Economic Inequality Isn’t Visible High in the Swiss Alps

Bloomberg Enlarge Image Snow covered buildings are seen at dusk from the Schatzalp area above the town of Davos, Switzerland.

Snow covered buildings are seen at dusk from the Schatzalp area above the town of Davos, Switzerland. Bloomberg

The world looks different from rarified altitude of a billionaire. Especially if you’re one of the 85 richest who control more wealth than the 3.5 billion poorest.

You guys already own half the planet. Keep up the good work, getting richer, by the end of this century your family could be one of the world’s 11 trillionaires predicted in the new Credit Suisse Global Wealth Report. Capitalism is the ticket to owning everything.

Cruising at 51,000 feet, Mach 0.85 in your $40 million Gulfstream jet, you know the world belongs to you. A few days at the World Economic Forum in historic Davos, Europe’s highest city, high in the Swiss Alps, and your world seemed even bigger.
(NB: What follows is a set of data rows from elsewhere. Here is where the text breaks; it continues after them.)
The Nb 3d level in Nb3B4 in Immm (reference: niobium, in space group 229) was studied in r2SCAN, where its electron binding energy with the Fermi level taken as zero equals 203.45 eV, its binding energy shift ΔE_B equals 1.15 eV, its initial-state contribution to the binding energy shift equals 1.03 eV and its final-state relaxation component of ΔBE equals 0.12 eV. The O 1s core level of Y2Ir2O7 in Fd-3m (reference: IrO2, in space group 136) was studied in r2SCAN, where its electron binding energy with the Fermi level taken as zero equals 529.32 eV, its binding energy shift ΔE_B equals -0.68 eV, its initial-state contribution to the binding energy shift equals -1.18 eV and its final-state relaxation component of ΔBE equals 0.50 eV.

First-principles data

crystal	space group	method	remark	energy of mixing from MgBr2 and MgCl2 in the P-3m1 structure [meV/atom]
Mg$_{2}$BrCl$_{3}$	Cm, no. 8	RPBE+D3	doubtful: it includes the strain energy of another functional's geometry	6.292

First-principles data

- Zr2Pt3Se10 (C2/m): SG4 theoretical direct band gap 0.448 eV
- Rh3Co7 (Amm2): LDA total magnetic moment per atom 1.28 Bohr magnetons per atom
- rhombohedral Hf$_{6}$TiC$_{4}$N$_{3}$ (R3m, rhombohedral), H$_{N}$ (site 3 of 3), 1 of 12 replaced: r2SCAN unit-cell parameter a 3.228 angstrom, cell length c 55.01 angstrom, mean dopant–neighbour distance over the 6 closest atoms 2.350 angstrom, per-atom volume change ΔV/V$_{0}$ 0.005 %
- tetragonal TiRu$_{5}$Si$_{4}$ (P4/mmm, tetragonal), Bi$_{Si}$ (site 2 of 2), 1 of 16 replaced: PET-MAD-S 1.6 (machine-learned potential) substitution energy 4.17 eV
- (110)-oriented tetragonal SrGeN$_{2}$ surface (I$\bar{4}$2d, tetragonal), thickness t = 6.0 Å: r2SCAN theoretical band-gap energy 1.88 eV
- perovskite LaNiO$_{3}$ (R$\bar{3}$c, rhombohedral): r2SCAN total magnetic moment per atom 0.20 Bohr magnetons per atom
- RbK2OsO4(100) surface (I-4m2), 9.5-Å-thick slab: HSE06 maximum site-projected spin moment 0.427 Bohr magnetons
- hexagonal TiMo$_{3}$N$_{4}$ (P6$_{3}$/mmc, hexagonal): HSE06 DOS near E$_{F}$ (about ±0.4 eV) 0.373 states/eV per atom, Hill shear modulus 177.9 GPa, Young's modulus (Voigt–Reuss–Hill average) 460.2 GPa, elastic stiffness constant C$_{11}$ 513.6 GPa, elastic stiffness constant C$_{12}$ 315.1 GPa, elastic stiffness constant C$_{13}$ 211.6 GPa
- Mo2Ir3Co3 (P-6m2), Re substituting for Mo (site 1 of 2), 1 in 6: r2SCAN DOS near E$_{F}$ (about ±0.4 eV) 0.607 states/eV per atom, spin polarisation in the vicinity of the Fermi level -4.57 %, net spin magnetisation per cell 11.49 Bohr magnetons, maximum site-projected spin moment 1.518 Bohr magnetons
- Y2ScNiZn2 (P2/m): r²SCAN+rVV10 theoretical band-gap energy 0.00 eV
- trigonal Pd$_{3}$V$_{2}$S$_{8}$ (P$\bar{3}$m1, trigonal), nanosheet, 3L: rVV10 IP 6.61 eV
- (10$\bar{1}$0)-oriented hexagonal SrLa$_{2}$Cu$_{6}$ surface (P6/mmm, hexagonal), thickness t = 19.1 Å: r2SCAN work function φ 3.30 eV
- (100)-oriented tetragonal BaPtGe$_{3}$ surface (I4mm, tetragonal), thickness t = 6.8 Å: PBEsol surface energy σ 0.87 J/m2
- LaCoNiAs2, (100) film, about 8 Å thick, with Nd for the outermost La: PBEsol (remark: doubtful) DOS near E$_{F}$ (about ±0.2 eV) 1.216 states/eV per atom, spin polarisation in the vicinity of the Fermi level 30.24 %
- (110)-oriented cubic AuInSn surface (F$\bar{4}$3m, cubic), thickness t = 7.0 Å: SCAN+rVV10 work function φ 4.47 eV
- Si4CGe3 (C2), Bi substituting for Ge (site 3 of 3), 1 in 24: r2SCAN unit-cell parameter a 11.70 angstrom, lattice constant b 5.284 angstrom, cell length c 10.45 angstrom, mean dopant–neighbour distance over the 4 closest atoms 2.623 angstrom, per-atom volume change ΔV/V$_{0}$ 0.971 %
- monoclinic MgCd$_{5}$Te$_{6}$ (P2, monoclinic), neutral Mg$_{Cd}$ (site 1 of 3), 24-atom supercell, referenced to the pure elements: PBEsol defect formation energy -0.89 eV
- InGa4P4As (Cm), Si substituting for Ga (site 3 of 4), 1 in 12: PBEsol substitution energy 1.33 eV
- Bi6O8S (R-3): PBEsol ΔH$_{f}$ -1.14 eV/atom
- trigonal nickel selenide (NiSe) (P$\bar{3}$m1, trigonal): LDA DOS near E$_{F}$ (about ±0.2 eV) 0.851 states/eV per atom, average electron speed at the Fermi level 3.601 10⁵ m/s
- (001)-oriented lithium tungstate-IV surface, thickness t = 12.5 Å: PBEsol IP 7.22 eV
- trigonal Sr$_{3}$ScTa$_{2}$O$_{9}$ (P$\bar{3}$m1, trigonal), Ba$_{Sr}$ (site 2 of 2), 1 of 6 replaced: r²SCAN+SOC (remark: doubtful: it includes the strain energy of another functional's geometry) substitution energy -0.06 eV
- monoclinic W$_{3}$O$_{8}$ (P2/c, monoclinic), Mo$_{W}$ (site 1 of 2), 1 of 12 replaced: vdW-DF-cx (remark: doubtful: it includes the strain energy of another functional's geometry) substitution energy 0.27 eV
- (10$\bar{1}$0)-oriented trigonal SrLa$_{2}$ surface (P$\bar{3}$m1, trigonal), thickness t = 13.1 Å: HSE06 (remark: doubtful: it includes the strain energy of another functional's geometry) surface energy σ 0.65 J/m2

First-principles data

BaRuO2N (P4/mmm, No. 123)
functional: r²SCAN+rVV10
enthalpy of formation: -1.43 eV per atom

FeHPO4 (P21, No. 4)
functional: r²SCAN+U+rVV10
enthalpy of formation: -1.94 eV per atom

FeTiO3 (iron(II) titanate) (P1, No. 1)
functional: r²SCAN+U
V/N: 10.6 Å³ per atom
experiment: FeTiO3 (R-3): volume 10.53 Å³/atom (diffraction)

WIr3 (Pm-3m, No. 221)
functional: r2SCAN
B_0: 377 GPa

MgAl2H8 (magnesium aluminum hydride) (P2, No. 3)
functional: HSE06
calculated E_gap: 4.70 eV

Sr2LuTaO6 (C2/m, No. 12)
functional: r2SCAN
ρ_calc: 7.52 g/cm^3
E_compound − E_competing phases: 6 meV per atom
cohesive energy of the solid: 6.74 eV per atom

Ca2MgSb2 (P4/mbm, No. 127), NSP calculation
functional: r2SCAN
enthalpy of formation: -0.83 eV per atom

Mn3PdO8 (R-3m, No. 166)
functional: r²SCAN+U+rVV10
remark: the magnetic order is undecided
largest site-resolved magnetic moment: 2.72 μ_B
spontaneous magnetization: 0.82 T
energy advantage of parallel spin alignment over the best alternative arrangement: 0.0 meV per magnetic atom

FeMoO4 (I-4m2)
functional: r²SCAN+U
calculated E_gap: 1.90 eV

La2GaGe2 (Cmcm, No. 63)
functional: r2SCAN
ρ_calc: 6.55 g/cm^3
E_compound − E_competing phases: 9 meV per atom
cohesive energy of the solid: 4.57 eV per atom
electronic DOS g(E_F): 0.36 per eV per atom

RbPt2S3 (R-3m, No. 166)
functional: PBE
enthalpy of formation: -0.70 eV per atom

Ce2Au2ZnGe (Pmc21, No. 26)
functional: PBEsol
energy to promote an f electron to empty band states (Hubbard-I limit): 1.8 eV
DFT results

We ran optB88-vdW on Al3 Ru2 [P-3m1] and found that its volume is 15.6 Å³/atom.

We ran GFN1-xTB (tight binding) on rhombohedral graphite (C) [R-3m] (at 4 GPa) and found that its volume is 7.7 Å³/atom. When C (R-3m) at ambient pressure is measured, the volume is 8.74 Å³/atom (diffraction).

We ran PET-OMat-S (machine-learned potential) on C54 TiSi₂ [Fddd] (uniaxially strained by +2.4% along [001]) and found that its volume is 14.4 Å³/atom. Experiment gives unstrained TiSi2 (Fddd) a volume of 14.14 Å³/atom (diffraction).

We ran DFT-PBEsol on ZnGa2S4 [I-42m] and found that its volume is 20.3 Å³/atom.

When YScAlN3 [P3m1] is calculated with DFT-PBEsol, the volume is 11.2 Å³/atom.

We ran HISS on Ge1 O4 V1 [I-4] (uniaxially strained by -3% along [001]) and found that its volume is 18.4 Å³/atom.

When C5 N1 Y4 Zr2 [Cm] is calculated with DFT-r2SCAN, the volume is 14.9 Å³/atom.

When Cs2NaZnF6 [Fm-3m] (at 4 GPa) is calculated with DFT-HSE06, the volume is 15.6 Å³/atom.

We ran DFT (LDA) on V2Ru [P4/mmm] and found that its volume is 12.8 Å³/atom.

We ran PET-OMat-S (machine-learned potential) on HfNbC2 [R-3m] (+1% biaxial strain in the (11-20) plane) and found that its volume is 12.1 Å³/atom.

When Mo4 Ta2 W3 [P-3m1] is calculated with AM05, the volume is 15.7 Å³/atom.

When Cu1 In1 Zr4 [P4/mmm] is calculated with DFT-PBEsol, the volume is 20.3 Å³/atom.

When Sc3 Si2 Zn4 [P-62m] is calculated with r2SCAN+SOC, the volume is 16.4 Å³/atom.

We ran r2SCAN+D3(BJ) on Hf1 S1 Se1 [P3m1] (at p = 4 GPa) and found that its volume is 21.7 Å³/atom.

We ran DFT-r2SCAN on spinel CdGa2O4 [Fd-3m] and found that its volume is 11.5 Å³/atom.

We ran DFT-HSE06 on ordered HfTa₀.₅Nb₂.₅S₆ [P1] and found that its volume is 21.1 Å³/atom.

When TiTa2W [Immm] is calculated with DFT-r2SCAN, the volume is 17.2 Å³/atom.

When La3 Mg1 Y2 [P4/mmm] (uniaxially strained by +1.5% along [110]) is calculated with optB88-vdW, the volume is 33.2 Å³/atom.

We ran HISS on Ag2 Mg1 Sr3 [P4/mmm] and found that its volume is 33.5 Å³/atom.

We ran DFT-r2SCAN on wurtsalt ZnZrN₂ [P3m1] (at p = 5 GPa) and found that its volume is 12.0 Å³/atom.

We ran DFT-PBEsol on MoRu2Ni [P4/mmm] and found that its volume is 13.0 Å³/atom.

When InGa3PAs3 [P3m1] is calculated with PET-OMAD-S (machine-learned potential), the volume is 23.4 Å³/atom.

When Al3 As1 Sb2 [P-4m2] is calculated with DFT-r2SCAN, the volume is 27.2 Å³/atom.

When C3 Hf1 Nb1 Ti1 [Imm2] is calculated with vdW-DF-C09, the volume is 11.2 Å³/atom.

Simulation summary

LiBa4BiTe3 (Pmmn) | r²SCAN+rVV10 | E$_{form}$ -1.7 eV atom⁻¹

Computed values

* GaVO4 (gallium vanadate) [#30]: vdW-DF2 (remark: doubtful: it includes the strain energy of another functional's geometry) ΔE_f -2.3 eV per atom
* ordered HfS1.6Se0.4, neutral Se on the S site (site 2 of 4) in a sheet, calculated in a cell of 30 atoms: DFT (r2SCAN) EA 5.0 eV
* rubidium potassium sodium antimonide RbKNaSb [#216], P dopant on a Sb site, 1-in-8 replacement: DFT (r2SCAN) cell length a 8.139 angstrom, average nearest-neighbor distance at the 8-coordinate dopant site 3.406 angstrom, change in cell volume per atom -2.178 %
* ordered W1.5Mo1.5Al [#155], (10-10) facet, film 4.0 angstroms in thickness: hybrid DFT (HSE06) DOS within ~0.2 eV of E_F 0.478 states/eV per atom
* ordered Mg0.625Zn0.375O [#139], Cu dopant on a Mg site (site 2 of 2), 1-in-10 replacement: DFT (r2SCAN) cell length a 5.997 angstrom, unit-cell parameter c 8.442 angstrom, average nearest-neighbor distance at the 6-coordinate dopant site 2.119 angstrom, change in cell volume per atom 0.260 %
* Co2CuAs2O8 [#2]: DFT (r2SCAN) (remark: doubtful) calculated widest band gap in the vicinity of the Fermi level 0.983 eV, calculated energy of the lowest unoccupied state relative to the highest occupied state 0.375 eV
* ordered Ta0.25Nb0.75Ir2 [#1]: DFT (LDA) (remark: doubtful: it includes the strain energy of another functional's geometry) ΔE_f -0.5 eV per atom
* silver manganese oxide AgMnO2 [#12], (100) facet, film 10.7 angstroms in thickness: DFT (r2SCAN) (remark: not the ground state) ionization energy 4.9 eV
Within LAK on r2SCAN geometries, an O atom (bonded to 2 In and 2 Zn; 2.63 Å from the defect) at an O vacancy (charge +2; the missing O was bonded to 1 In, 1 Ga and 1 Zn; nearest metals Zn at 2.2 Å, Ga at 2.5 Å, In at 2.7 Å, Ga at 3.2 Å and In at 3.4 Å) in amorphous InGaZnO₄ cooled from the melt at 3 K/ps (remark: such values missed their lab check; a learned potential made the glass) is found to have a quadrupole coupling C_Q of ¹⁷O of 2.56 MHz.

Within r2SCAN, an O atom (bonded to 1 In, 1 Ga and 1 Zn; to 2 In, 1 Ga and 1 Zn without the defect; 2.62 Å from the defect) at an O vacancy holding one H (charge -1; as H on metal; the missing O was bonded to 1 In, 1 Ga and 1 Zn; nearest metals In at 2.2 Å, In at 2.6 Å, Ga at 3.3 Å, Zn at 3.6 Å and Ga at 3.8 Å) in amorphous In-Ga-Zn oxide (In:Ga:Zn = 2:1:1) (remark: such values missed their lab check; a learned potential made the glass; it may ionize in a larger cell; metals trap two of the electrons, and in HSE06 such forms are almost never as stable as charge +1; includes a lasting rearrangement of the glass) is found to have a quadrupole coupling C_Q of ¹⁷O of 6.20 MHz and a field-gradient asymmetry η of 0.42.

An O atom (bonded to 1 Ga and 2 Zn; 3.21 Å from the defect) at an O vacancy (charge 0; the missing O was bonded to 2 In and 2 Zn; nearest metals Zn at 1.7 Å, In at 1.7 Å, In at 2.3 Å, Zn at 3.0 Å and Ga at 3.5 Å) in amorphous In-Ga-Zn-O (In:Ga:Zn = 1:1:2) was studied in r2SCAN (remark: such values missed their lab check; a learned potential made the glass; the structure isn't a minimum in HSE06), where its quadrupole coupling C_Q of ¹⁷O equals 4.89 MHz and its field-gradient asymmetry η equals 0.45.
Calculated properties

Crystal  Symmetry  System  experiment  Functional  Phonon-limited resistivity at 300 K [μΩ cm]
Hf3TaN4  Pmm2  +0.75% uniaxial strain along [100]  -  PBEsol  18.3
Ga1 N1 Y3  Pm$\bar{3}$m  uniaxial strain ε = +0.8% along [001]  -  r2SCAN  27.6
Al4 Nb1  R$\bar{3}$m  -  -  PBEsol  15.5
ordered Ti$_{2}$CSi$_{0.5}$Sn$_{0.5}$  P$\bar{6}$m2  -  -  r2SCAN  21.1
Ag4 Al5 Cu1  P$\bar{6}$m2  -  -  PBEsol  10.4
In1 Mg1 Zr2  Cmmm  -  -  PBEsol  20.2
C3 Ti4  Cmmm  -  -  r2SCAN  25.7
Cu1 Ga2 Ti1  P4/mmm  -  -  r2SCAN  12.7
Au1 Ba1 Ga1 Sr1  R3m  lattice parameters set to BaSrIrGa values  -  r2SCAN  125.8
Mo$_{2}$C (dimolybdenum carbide)  P$\bar{3}$1m  -  Mo2C (phase not stated): resistivity = 71 μΩ cm  PBEsol  41.0
Al1 Ga1 Hf1  Imma  -  -  r2SCAN  27.3
Al2 C4 Ti5 V1  P3m1  -  -  r2SCAN  32.9
AlB2-type titanium diboride  P6/mmm  -  resistivity = 7 μΩ cm  r2SCAN  6.8
Au1 Cu1 Sc1  Cmcm  -  -  PBEsol  14.8
Ti3Pt2Ga  P4/mmm  -  -  PBEsol  26.7
Zr2AuAl3  R-3m  -  -  PBEsol  48.4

crystal, symmetry, functional, electronic density of states near the Fermi level (within about 0.2 eV) [states/eV per atom], avg. Fermi velocity vF [10⁵ m/s]
Pt1 Ru1, P4/mmm, LDA, 1.294, 4.992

When LuSi2NbO8 (I-4m2, #119) is calculated with PET-OMAD-S (machine-learned potential), the bulk modulus is 209 GPa. When CsInTe2 (I-4m2, #119) is calculated with SG4, the bulk modulus is 22 GPa. We ran r²SCAN on Mg2Si2AsP3 (C2, #5) and found that its bulk modulus is 76 GPa. We ran PET-MAD-S 1.6 (machine-learned potential) on LaScPt2 (Amm2, #38) and found that its bulk modulus is 96 GPa. We ran GGA-PBEsol on PtAsTe (Pmn21) and found that its bulk modulus is 118 GPa. We ran SevenNet-l3i5 (machine-learned potential) on ZnLaPt2Al2 (P-3m1, #164) and found that its bulk modulus is 106 GPa. When InAl2GaAs2Sb2 (Pm) is calculated with PET-OMAD-S (machine-learned potential), the bulk modulus is 54 GPa. When TiPdCoGa (F-43m, #216) is calculated with HSE (remark: doubtful: the cell is unstable against strain in DFT), the bulk modulus is 163 GPa.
optB86b-vdW run on CuSnF8 [Cmmm] finished: volume per atom = 14.5 Å³ per atom
r²SCAN run on Pr2O2(O2) [C2/c] finished: volume per atom = 15.1 Å³ per atom [lab value: Pr2O2(O2) (Fm-3m): volume = 13.08 Å³/atom (diffraction)]
r2SCAN+U run on MnCrF6 [P2/m] finished: volume per atom = 13.4 Å³ per atom
r2SCAN+rVV10 run on Tl2Cd3Te4 [C2/c] finished: volume per atom = 33.9 Å³ per atom
r2SCAN+rVV10 run on NaSbSe2 [P4_122] finished: volume per atom = 26.3 Å³ per atom
r²SCAN run on LiMnAuAl [F-43m] finished: volume per atom = 14.9 Å³ per atom
r2SCAN+U run on MoOF2 [Cc] finished: volume per atom = 13.2 Å³ per atom
r2SCAN+rVV10 run on BiXeBr3 [Fd-3m] finished: volume per atom = 43.7 Å³ per atom
r²SCAN run on ThVO4F [P2_1/c] finished: volume per atom = 14.4 Å³ per atom
r2SCAN+rVV10 run on defect chalcopyrite HgGa2S4 [I-4] finished: volume per atom = 22.4 Å³ per atom [lab value: volume = 22.21 Å³/atom (diffraction)]
r2SCAN+rVV10 run on KAlH4P4O14 [P-1] finished: volume per atom = 10.9 Å³ per atom
r2SCAN+D4 run on Ag3BiS3 [R3m] finished: volume per atom = 21.4 Å³ per atom
r2SCAN+rVV10 run on KAg2NbSe4 [I-42m] finished: volume per atom = 27.2 Å³ per atom
r²SCAN run on CaAl2O4 [P2_1/m] finished: volume per atom = 10.8 Å³ per atom [lab value: CaAl2O4 (P21/c): volume = 12.76 Å³/atom (diffraction)]
vdW-DF3-opt2 run on AgAu3O4 [P-1] finished: volume per atom = 14.6 Å³ per atom
GGA-PBE run on Zr2Mn3Sn [R-3m] finished: volume per atom = 16.8 Å³ per atom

Roots in the Higher Middle Ages. Fabulous ski resort.

Davos is mostly about business contacts, meeting other powerful capitalists, great PR and i-photo ops walking among world leaders, in seminars, at meals, over drinks, just mingling with the 2,500 participants — all the captains of industry, central bankers, heads of state, thought leaders and celebrity economists, maybe even listening to actor Matt Damon talking about his Water.org or attending a mindful meditation session with Goldie Hawn.

But bottom line: for 1,500 business and financial types at Davos, many whose firms are permanent members, just one new contact can justify the quarter million often spent belonging to the exclusive Davos Forum. Yes, up at their altitude, the world really does looks different.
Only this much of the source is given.